■ Your objective
According to the post below comparing the performance of numpy and pandas, which of the two packages generally performs better for 500K rows or more?

■ Reading passage
■ ■ ■ ■ ■
Numpy and Pandas Performance Comparison

Goutham Balaraman

Pandas and Numpy are two packages that are core to a lot of data analysis. In this post I will compare the performance of numpy and pandas.

tl;dr:

numpy consumes less memory compared to pandas
numpy generally performs better than pandas for 50K rows or less
pandas generally performs better than numpy for 500K rows or more
for 50K to 500K rows, it is a toss up between pandas and numpy depending on the kind of operation



In [1]:

    
import pandas as pd
import matplotlib.pyplot as plt
plt.style.use("seaborn-pastel")
%matplotlib inline
import seaborn.apionly as sns
import numpy as np
from timeit import timeit 
import sys



In [2]:

    
iris = sns.load_dataset('iris')



In [3]:

    
data = pd.concat([iris]*100000)
data_rec = data.to_records()



In [4]:

    
print (len(data), len(data_rec))









    



15000000 15000000

Here I have loaded the iris dataset and replicated it so as to have 15MM rows of data. The space requirement for 15MM rows of data in a pandas dataframe is more than twice that of a numpy recarray.



In [5]:

    
MB = 1024*1024
print("Pandas %d MB " % (sys.getsizeof(data)/MB))
print("Numpy %d MB " % (sys.getsizeof(data_rec)/MB))









    



Pandas 1506 MB 
Numpy 686 MB

A snippet of the data shown below.



In [6]:

    
data.head()
■ ■ ■ ■ ■
■ Data extracts
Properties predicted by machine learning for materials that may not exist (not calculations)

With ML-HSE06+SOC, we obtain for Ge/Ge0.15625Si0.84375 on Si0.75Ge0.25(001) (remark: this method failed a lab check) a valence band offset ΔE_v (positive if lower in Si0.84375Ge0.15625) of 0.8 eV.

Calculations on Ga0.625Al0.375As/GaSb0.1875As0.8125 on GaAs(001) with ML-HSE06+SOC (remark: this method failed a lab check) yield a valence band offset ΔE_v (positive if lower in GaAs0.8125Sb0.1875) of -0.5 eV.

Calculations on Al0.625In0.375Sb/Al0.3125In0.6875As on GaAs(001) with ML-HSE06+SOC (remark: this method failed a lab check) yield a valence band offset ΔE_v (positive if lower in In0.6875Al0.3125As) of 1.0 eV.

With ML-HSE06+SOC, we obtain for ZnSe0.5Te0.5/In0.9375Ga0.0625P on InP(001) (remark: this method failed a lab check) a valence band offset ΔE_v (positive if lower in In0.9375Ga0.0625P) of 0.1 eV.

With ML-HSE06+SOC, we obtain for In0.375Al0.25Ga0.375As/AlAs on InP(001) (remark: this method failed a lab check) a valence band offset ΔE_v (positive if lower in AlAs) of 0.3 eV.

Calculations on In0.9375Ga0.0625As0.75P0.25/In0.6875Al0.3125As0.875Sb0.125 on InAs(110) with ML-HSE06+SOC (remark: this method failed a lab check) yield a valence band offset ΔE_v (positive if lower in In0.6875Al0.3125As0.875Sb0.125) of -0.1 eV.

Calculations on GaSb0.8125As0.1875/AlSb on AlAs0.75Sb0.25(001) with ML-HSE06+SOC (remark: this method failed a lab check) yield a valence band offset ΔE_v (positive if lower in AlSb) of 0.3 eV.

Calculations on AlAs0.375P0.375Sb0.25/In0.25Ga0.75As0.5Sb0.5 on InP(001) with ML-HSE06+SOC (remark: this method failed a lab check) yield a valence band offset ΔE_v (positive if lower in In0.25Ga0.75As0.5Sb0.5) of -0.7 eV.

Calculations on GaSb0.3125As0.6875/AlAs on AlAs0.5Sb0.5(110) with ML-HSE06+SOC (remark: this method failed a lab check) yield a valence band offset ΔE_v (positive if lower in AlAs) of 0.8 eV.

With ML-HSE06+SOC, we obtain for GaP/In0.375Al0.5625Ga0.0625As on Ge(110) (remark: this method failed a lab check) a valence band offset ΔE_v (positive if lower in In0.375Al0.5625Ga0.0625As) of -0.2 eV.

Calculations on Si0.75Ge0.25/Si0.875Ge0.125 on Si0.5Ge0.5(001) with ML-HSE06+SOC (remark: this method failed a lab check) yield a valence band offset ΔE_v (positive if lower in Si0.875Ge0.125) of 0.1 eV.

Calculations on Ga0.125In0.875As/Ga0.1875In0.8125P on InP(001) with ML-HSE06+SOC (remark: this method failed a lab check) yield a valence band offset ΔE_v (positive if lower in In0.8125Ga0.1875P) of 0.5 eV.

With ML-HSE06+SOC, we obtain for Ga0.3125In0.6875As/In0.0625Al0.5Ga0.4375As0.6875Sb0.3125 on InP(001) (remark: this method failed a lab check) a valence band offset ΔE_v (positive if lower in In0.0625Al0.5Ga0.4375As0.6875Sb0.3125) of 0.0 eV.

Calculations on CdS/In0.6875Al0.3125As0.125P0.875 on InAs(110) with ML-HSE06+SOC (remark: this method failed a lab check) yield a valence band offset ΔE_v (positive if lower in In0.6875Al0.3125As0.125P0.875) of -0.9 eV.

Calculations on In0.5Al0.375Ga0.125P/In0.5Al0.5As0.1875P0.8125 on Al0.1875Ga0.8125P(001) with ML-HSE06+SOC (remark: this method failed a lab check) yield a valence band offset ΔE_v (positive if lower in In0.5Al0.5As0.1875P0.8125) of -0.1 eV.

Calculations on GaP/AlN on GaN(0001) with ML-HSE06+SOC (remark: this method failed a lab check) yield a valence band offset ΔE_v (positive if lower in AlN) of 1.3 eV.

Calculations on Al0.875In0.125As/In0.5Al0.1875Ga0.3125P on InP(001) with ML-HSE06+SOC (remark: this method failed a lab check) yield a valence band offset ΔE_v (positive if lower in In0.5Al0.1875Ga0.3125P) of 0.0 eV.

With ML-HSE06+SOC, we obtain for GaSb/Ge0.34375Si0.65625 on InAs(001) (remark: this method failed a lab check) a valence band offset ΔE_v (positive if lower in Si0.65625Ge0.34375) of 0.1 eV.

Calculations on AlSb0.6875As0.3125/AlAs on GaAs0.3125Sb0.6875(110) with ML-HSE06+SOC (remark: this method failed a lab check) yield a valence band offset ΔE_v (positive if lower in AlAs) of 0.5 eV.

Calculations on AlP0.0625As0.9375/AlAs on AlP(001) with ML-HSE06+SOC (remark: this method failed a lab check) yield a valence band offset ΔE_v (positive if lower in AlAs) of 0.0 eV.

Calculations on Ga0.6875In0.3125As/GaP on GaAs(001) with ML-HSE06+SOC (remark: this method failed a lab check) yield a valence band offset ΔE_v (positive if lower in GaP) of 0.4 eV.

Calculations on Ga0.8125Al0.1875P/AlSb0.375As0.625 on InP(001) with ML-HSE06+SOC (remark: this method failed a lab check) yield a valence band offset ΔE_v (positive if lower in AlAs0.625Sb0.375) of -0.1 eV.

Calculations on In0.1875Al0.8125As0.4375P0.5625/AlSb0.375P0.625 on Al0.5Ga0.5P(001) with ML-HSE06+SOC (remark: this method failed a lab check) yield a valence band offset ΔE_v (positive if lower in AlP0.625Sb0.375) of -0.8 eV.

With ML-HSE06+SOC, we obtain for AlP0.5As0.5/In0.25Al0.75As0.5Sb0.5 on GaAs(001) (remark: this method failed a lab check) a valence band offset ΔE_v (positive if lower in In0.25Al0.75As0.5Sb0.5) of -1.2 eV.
■ ■ ■ ■ ■
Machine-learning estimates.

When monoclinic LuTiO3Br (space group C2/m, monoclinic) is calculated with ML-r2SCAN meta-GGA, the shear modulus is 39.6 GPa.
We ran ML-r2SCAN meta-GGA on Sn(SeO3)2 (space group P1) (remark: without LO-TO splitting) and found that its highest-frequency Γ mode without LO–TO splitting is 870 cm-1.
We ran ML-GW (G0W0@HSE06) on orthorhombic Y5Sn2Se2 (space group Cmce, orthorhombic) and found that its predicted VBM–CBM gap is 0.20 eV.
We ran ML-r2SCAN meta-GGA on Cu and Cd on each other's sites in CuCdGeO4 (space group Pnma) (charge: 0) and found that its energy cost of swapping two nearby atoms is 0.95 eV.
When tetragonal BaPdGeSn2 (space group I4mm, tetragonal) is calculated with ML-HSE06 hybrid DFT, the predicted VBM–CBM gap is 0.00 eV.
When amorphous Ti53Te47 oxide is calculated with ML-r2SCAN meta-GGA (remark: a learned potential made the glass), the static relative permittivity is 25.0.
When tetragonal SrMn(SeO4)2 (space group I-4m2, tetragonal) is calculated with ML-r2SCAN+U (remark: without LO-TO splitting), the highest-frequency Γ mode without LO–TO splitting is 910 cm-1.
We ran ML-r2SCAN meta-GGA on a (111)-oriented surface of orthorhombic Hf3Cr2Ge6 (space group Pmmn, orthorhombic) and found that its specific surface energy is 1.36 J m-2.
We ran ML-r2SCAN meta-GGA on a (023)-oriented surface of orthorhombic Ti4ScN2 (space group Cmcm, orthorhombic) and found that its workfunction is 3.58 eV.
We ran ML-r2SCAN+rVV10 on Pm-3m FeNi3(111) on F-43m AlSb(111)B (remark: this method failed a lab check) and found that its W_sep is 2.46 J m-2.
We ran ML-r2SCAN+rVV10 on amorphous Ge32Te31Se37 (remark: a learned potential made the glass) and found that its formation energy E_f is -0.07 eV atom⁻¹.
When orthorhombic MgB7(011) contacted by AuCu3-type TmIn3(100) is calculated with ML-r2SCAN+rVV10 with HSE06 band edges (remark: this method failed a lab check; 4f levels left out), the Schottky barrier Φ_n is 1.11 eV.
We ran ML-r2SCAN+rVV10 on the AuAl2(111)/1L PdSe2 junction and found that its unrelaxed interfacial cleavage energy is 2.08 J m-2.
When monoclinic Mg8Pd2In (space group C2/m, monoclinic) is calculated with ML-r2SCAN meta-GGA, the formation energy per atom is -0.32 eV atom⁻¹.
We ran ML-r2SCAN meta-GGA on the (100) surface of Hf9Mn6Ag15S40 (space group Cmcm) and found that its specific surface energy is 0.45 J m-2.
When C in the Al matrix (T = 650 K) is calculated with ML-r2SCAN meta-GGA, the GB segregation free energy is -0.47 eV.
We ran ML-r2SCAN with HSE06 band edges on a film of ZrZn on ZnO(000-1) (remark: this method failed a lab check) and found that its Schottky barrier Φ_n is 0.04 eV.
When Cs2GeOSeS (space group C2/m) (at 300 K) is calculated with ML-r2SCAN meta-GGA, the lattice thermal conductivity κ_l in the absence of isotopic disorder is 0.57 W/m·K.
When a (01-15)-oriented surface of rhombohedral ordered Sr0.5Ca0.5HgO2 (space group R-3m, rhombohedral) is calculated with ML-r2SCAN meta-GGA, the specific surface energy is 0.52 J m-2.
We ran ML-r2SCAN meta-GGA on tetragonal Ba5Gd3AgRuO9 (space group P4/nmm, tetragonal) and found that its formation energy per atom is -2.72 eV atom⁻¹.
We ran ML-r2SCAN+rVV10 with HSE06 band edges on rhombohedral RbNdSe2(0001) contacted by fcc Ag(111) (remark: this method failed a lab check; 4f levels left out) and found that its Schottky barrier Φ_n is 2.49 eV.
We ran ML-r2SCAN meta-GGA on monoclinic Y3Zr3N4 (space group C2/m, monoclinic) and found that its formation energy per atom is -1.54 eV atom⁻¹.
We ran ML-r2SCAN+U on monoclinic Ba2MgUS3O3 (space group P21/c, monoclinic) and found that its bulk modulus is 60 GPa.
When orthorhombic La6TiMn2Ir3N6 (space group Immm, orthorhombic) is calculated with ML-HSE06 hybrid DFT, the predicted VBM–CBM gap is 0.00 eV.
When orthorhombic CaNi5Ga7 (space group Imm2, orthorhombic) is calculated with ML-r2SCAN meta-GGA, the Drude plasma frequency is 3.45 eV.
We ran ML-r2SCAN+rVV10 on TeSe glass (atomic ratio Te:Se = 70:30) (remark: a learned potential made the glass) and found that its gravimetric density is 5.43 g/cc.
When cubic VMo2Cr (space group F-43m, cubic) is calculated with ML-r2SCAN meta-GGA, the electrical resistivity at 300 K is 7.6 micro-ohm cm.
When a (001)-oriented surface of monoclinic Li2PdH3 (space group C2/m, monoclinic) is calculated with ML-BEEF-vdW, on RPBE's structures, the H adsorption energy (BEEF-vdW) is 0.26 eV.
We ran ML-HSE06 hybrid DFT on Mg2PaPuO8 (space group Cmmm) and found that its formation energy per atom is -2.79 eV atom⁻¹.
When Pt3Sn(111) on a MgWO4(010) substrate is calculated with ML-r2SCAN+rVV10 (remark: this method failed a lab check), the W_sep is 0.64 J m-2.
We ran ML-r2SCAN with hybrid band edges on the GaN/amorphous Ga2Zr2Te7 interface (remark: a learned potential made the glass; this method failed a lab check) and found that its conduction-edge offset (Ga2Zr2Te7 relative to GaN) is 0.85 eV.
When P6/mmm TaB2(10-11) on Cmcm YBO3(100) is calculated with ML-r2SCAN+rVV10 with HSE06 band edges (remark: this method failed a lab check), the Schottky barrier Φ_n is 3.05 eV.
■ ■ ■ ■ ■
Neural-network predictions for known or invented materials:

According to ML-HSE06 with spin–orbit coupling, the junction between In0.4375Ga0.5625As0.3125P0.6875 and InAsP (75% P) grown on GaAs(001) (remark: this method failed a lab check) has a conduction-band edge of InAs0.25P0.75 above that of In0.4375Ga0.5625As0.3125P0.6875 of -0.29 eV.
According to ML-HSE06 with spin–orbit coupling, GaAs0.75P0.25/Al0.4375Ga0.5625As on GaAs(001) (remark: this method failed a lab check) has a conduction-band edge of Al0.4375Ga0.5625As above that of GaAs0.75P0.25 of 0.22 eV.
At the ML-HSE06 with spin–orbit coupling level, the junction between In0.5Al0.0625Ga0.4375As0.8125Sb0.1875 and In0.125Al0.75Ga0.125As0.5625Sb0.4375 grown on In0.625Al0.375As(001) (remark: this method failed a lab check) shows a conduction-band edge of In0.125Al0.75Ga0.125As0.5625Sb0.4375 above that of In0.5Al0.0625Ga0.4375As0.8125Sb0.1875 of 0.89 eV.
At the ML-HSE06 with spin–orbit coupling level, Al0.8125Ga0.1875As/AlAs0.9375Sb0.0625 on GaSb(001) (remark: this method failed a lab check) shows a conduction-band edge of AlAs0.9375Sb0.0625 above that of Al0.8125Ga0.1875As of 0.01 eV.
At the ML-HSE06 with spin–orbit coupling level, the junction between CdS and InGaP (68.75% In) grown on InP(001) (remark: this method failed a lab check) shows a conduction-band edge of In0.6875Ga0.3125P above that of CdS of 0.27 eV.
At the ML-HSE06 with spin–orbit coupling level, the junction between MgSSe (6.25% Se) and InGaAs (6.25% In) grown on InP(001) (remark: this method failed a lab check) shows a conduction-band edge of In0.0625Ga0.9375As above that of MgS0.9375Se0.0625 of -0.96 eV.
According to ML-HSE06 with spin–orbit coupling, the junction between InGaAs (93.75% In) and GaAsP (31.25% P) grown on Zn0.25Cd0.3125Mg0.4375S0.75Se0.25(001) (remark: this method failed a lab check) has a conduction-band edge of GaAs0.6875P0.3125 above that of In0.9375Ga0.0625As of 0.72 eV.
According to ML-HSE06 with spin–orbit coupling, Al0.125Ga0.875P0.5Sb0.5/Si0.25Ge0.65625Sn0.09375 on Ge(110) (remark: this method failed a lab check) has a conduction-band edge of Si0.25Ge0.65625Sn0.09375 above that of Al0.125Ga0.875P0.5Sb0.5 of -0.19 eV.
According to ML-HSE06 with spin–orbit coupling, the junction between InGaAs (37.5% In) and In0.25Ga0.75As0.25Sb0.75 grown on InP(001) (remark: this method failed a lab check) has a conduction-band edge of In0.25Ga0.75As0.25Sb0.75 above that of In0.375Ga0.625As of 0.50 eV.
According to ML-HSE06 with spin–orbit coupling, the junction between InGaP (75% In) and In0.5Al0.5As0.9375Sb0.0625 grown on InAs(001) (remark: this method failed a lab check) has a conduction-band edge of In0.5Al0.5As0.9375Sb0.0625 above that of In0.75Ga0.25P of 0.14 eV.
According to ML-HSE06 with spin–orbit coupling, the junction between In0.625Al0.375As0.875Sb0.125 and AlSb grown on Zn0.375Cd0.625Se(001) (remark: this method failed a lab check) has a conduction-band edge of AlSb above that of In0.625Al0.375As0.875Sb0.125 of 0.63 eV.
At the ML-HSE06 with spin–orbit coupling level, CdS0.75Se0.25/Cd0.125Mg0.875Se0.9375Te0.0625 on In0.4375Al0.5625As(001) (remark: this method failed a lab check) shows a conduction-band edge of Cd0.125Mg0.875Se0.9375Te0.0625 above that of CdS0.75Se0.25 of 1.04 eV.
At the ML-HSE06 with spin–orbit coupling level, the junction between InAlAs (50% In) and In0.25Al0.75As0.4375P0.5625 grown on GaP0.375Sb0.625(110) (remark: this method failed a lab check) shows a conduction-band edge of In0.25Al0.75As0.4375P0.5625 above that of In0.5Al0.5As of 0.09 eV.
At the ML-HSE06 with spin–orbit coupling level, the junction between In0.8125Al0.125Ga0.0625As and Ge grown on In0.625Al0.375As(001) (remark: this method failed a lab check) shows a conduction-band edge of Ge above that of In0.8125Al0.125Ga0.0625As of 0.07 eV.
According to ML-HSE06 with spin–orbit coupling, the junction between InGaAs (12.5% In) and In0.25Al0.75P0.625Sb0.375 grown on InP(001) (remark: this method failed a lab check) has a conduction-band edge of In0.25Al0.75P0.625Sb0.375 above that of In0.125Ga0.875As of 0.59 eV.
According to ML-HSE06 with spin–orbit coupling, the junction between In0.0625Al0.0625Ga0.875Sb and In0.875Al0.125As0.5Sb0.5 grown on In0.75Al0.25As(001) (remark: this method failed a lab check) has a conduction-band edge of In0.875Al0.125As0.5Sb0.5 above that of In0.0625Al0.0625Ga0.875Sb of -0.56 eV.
■ ■ ■ ■ ■
■ Written answer
Pandas generally performs better than numpy for 500K rows or more.